One other thought intrudes – and won't go away. We hear a great deal about the radicalisation of the young Muslim community, with all sorts of links made with Iraq, the American action and the rest. But frankly, living in the areas of Leeds that were raided today is enough to radicalise anyone – "mean streets" hardly describes them.
But also, there are the West Yorkshire Police. For a long time now, it has been obvious that that Force (it calls itself a "service") is out of control - or elements of it. Racist in parts, violent and truculent, and regulated under a complaints system that does not work, those of a mind can indulge in quite unacceptable behaviour – knowing they will get away with it unpunished.

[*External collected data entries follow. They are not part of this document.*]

crystal & space group & system & functional & remark & result \\
\hline
Sn$_3$CuLi$_2$Rb$_6$Br$_{22}$ & P$\bar{1}$, No. 2 & - & ML-r2SCAN and r2SCAN+rVV10 & - & static ε$_r$ 7.4 \\
Nb$_4$Hf$_3$Ca$_5$O$_{22}$ & P$\bar{1}$, No. 2 & - & ML-r2SCAN meta-GGA & without LO-TO splitting & maximum zone-center phonon frequency (no LO-TO splitting) 889 cm-1 \\
Ga$_2$NbO$_3$ (001) surface & P4/mmm, No. 123 & - & an ML model of the study of adsorption in HSE06+D4 (starting from r2SCAN's structures) & - & O adsorption energy (HSE06+D4) 0.23 eV \\
Fm-3m Pd(100) on Ama2 Sr2GeSe4(010) & - & - & ML-r2SCAN+rVV10 with HSE06 band edges & this method failed a lab check & n-type Schottky barrier height 0.90 eV \\
Al$_5$U$_3$ & P$\bar{6}$2m, No. 189 & - & ML-r2SCAN meta-GGA & - & elastic shear modulus 47.7 GPa \\
trigonal GeO$_2$(01$\bar{1}$1) contacted by orthorhombic FeAl$_6$(001), lattice match 2 & - & - & ML-r2SCAN+rVV10 with HSE06 band edges & this method failed a lab check & n-type Schottky barrier height 0.35 eV \\
melt-quenched amorphous SiO$_2$–P$_2$O$_5$–CaO–La$_2$O$_3$ (57.3 mol% SiO$_2$, 14.6 mol% P$_2$O$_5$, 20.7 mol% CaO, 7.3 mol% La$_2$O$_3$) & - & - & ML-r2SCAN with HSE06's shift & a learned potential made the glass; this method failed a lab check & predicted Tauc optical gap 6.79 eV \\
Fm-3m GeTe(110) on P2/c ScNbO4(010), fit 4 & - & - & ML-r2SCAN+rVV10 & this method failed a lab check & interfacial work of separation 0.38 J m⁻² \\
samarium oxycarbonate & Cmcm, No. 63 & - & ML-r2SCAN meta-GGA & - & ΔH$_f$ -3.02 eV/atom \\
V$_3$CaBa$_2$Rb$_3$S$_{12}$ & I$\bar{4}$2m, No. 121 & temperature: 300 K & ML-r2SCAN meta-GGA & - & κ$_{lat}$ without phonon-isotope scattering 0.46 W/(m K) \\
AgNaRbSb & P$\bar{1}$, No. 2 & - & ML-r2SCAN+rVV10 & - & effective mass of electrons 0.34 m₀ \\
Mo on amorphous ZrO2 with 7 O/nm² between them & - & - & ML-r2SCAN meta-GGA & a learned potential made the glass; this method failed a lab check & effective gate work function φ$_m$,eff 4.42 eV \\
GeIn$_{10}$Se$_{10}$S$_6$ & R3m, No. 160 & - & ML-DD-r2SCANH with spin-orbit coupling & - & predicted electronic band gap 1.13 eV \\
melt-quenched amorphous Te$_{54}$Al$_{27}$As$_{19}$ & - & - & ML-r2SCAN with HSE06's shift & a learned potential made the glass; this method failed a lab check & predicted Tauc optical gap 1.10 eV \\
I4/mcm Ba3TiS5(001) on C2/c CaAl4O7(100), fit 2 & - & - & ML-r2SCAN+rVV10 with HSE06 band edges & - & valence band offset E$_v$(Ba$_3$TiS$_5$) − E$_v$(CaAl$_4$O$_7$) 3.18 eV \\
NpAuTlS$_3$ & Cmcm, No. 63 & point defect S$_{\mathrm{Tl}}$ & ML-r2SCAN+rVV10 with HSE06 band edges & further charges may be stable & acceptor level (0/-) above E$_v$ 0.57 eV \\
SnSr$_2$BaGe$_2$ & C2, No. 5 & - & ML-r2SCAN meta-GGA & - & average linear thermal expansion coefficient at room temperature 15.9 ppm/K \\
SnCeS$_5$ & P3m1, No. 156 & - & ML-r2SCAN meta-GGA & - & ΔH$_f$ -0.97 eV/atom \\
Ga$_3$InZn$_{10}$O$_{16}$ (001) surface & P2/m, No. 10 & - & ML-r2SCAN meta-GGA & - & valence band maximum below the vacuum level 6.55 eV \\
Al4AsP3O16 & P21 & (101) surface & ML-r2SCAN meta-GGA & - & E$_{surf}$ 0.89 J m⁻² \\
melt-quenched amorphous HfO$_2$–La$_2$O$_3$–SiO$_2$ (66.3 mol% HfO$_2$, 14.3 mol% La$_2$O$_3$, 19.4 mol% SiO$_2$) & - & - & ML-r2SCAN with HSE06's shift & a learned potential made the glass; this method failed a lab check & predicted Tauc optical gap 5.70 eV \\
PbHf$_{0.25}$Sn$_{0.75}$O$_3$/Ba$_{0.5}$Sr$_{0.5}$Zr$_{0.75}$Sn$_{0.25}$O$_3$ heterojunction grown on KTaO$_3$(001) & - & - & an ML model of a dielectric-dependent hybrid with spin–orbit coupling & this method failed a lab check & valence band offset E$_v$(PbHf$_{0.25}$Sn$_{0.75}$O$_3$) − E$_v$(Ba$_{0.5}$Sr$_{0.5}$Zr$_{0.75}$Sn$_{0.25}$O$_3$) 1.03 eV \\
a-SiO$_2$/(Ti,Yb)O$_x$/a-HfO$_2$ (Ti:Yb = 75:25 in the interlayer) & - & - & ML-r2SCAN meta-GGA & a learned potential made the glass; this method failed a lab check; the HfO2 is largely crystalline & threshold voltage shift ΔV$_{th}$ -0.066 V \\
CoZr$_4$O$_4$·4H$_2$O & C2/c, No. 15 & - & ML-HSE06 hybrid DFT & - & predicted electronic band gap 1.98 eV \\
amorphous C84O16 at 2.910 g/cm³ & - & - & ML-r2SCAN+rVV10 & a learned potential made the glass & per-atom formation energy 0.26 eV/atom \\
Ta$_2$Mg$_4$O$_9$ & P$\bar{3}$c1, No. 165 & point defect Vac$_{\mathrm{O}}$ & ML-DD-RSH-CAM & further charges may be stable & donor level (+/0) above E$_v$ 5.03 eV \\
Nb$_2$Y$_2$O$_7$ & I4$_1$md, No. 109 & - & ML-r2SCAN meta-GGA & - & high-frequency dielectric constant ε$_∞$ (r2SCAN) 6.53 \\
YCaSb$_2$AsO$_{10}$ & P$\bar{1}$, No. 2 & - & ML-r2SCAN meta-GGA & - & effective mass of electrons 0.48 m₀ \\
Nb$_3$SBr$_7$ & P3m1, No. 156 & - & ML-r2SCAN+rVV10 & - & effective mass of holes 7.6 m₀ \\
Ta$_2$BiCrCa$_4$O$_{12}$ & P2$_1$, No. 4 & - & ML-r2SCAN meta-GGA & - & incompressibility 158 GPa \\
GeIr$_3$Te$_2$ & P$\bar{3}$m1, No. 164 & Te hopping between interstitial positions, path: the easiest & ML-r2SCAN on a learned potential's paths & - & migration energy 0.64 eV \\
ZrK$_2$Se$_3$ & C2/m, No. 12 & - & ML-r2SCAN meta-GGA & - & ε$_{inf}$ 5.68 \\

Even as a white, middle class professional, I have come up against the thuggish element - and seen gratutitous violence on the streets. But for the veneer of civilisation, innate cowardice and the fact that I simply have too much to lose, there have been times when I could cheerfully have contemplated firebombing the local police station after encounters with West Yorkshire's finest. The Asian lads get it far worse, and have no chance of any redress. If you want causes of radicalisation, I would not entirely discount the behaviour of some of the police.
And what is the point of this posting? Well, I wrote on Sunday that "security begins at home". It ill-behoves Clarke to be rushing off to Brussels tomorrow with a briefcase full of ideas for EU initiatives on terrorism. There are things back here on which he would be better employed. At this stage, EU discussions are, at best, a distraction and, at worse, a dangerous diversion.
So, Mr Clarke, if security does begin at home, can we have a Home Secretary that stays at home and deals with it? There is, after all, no place like home.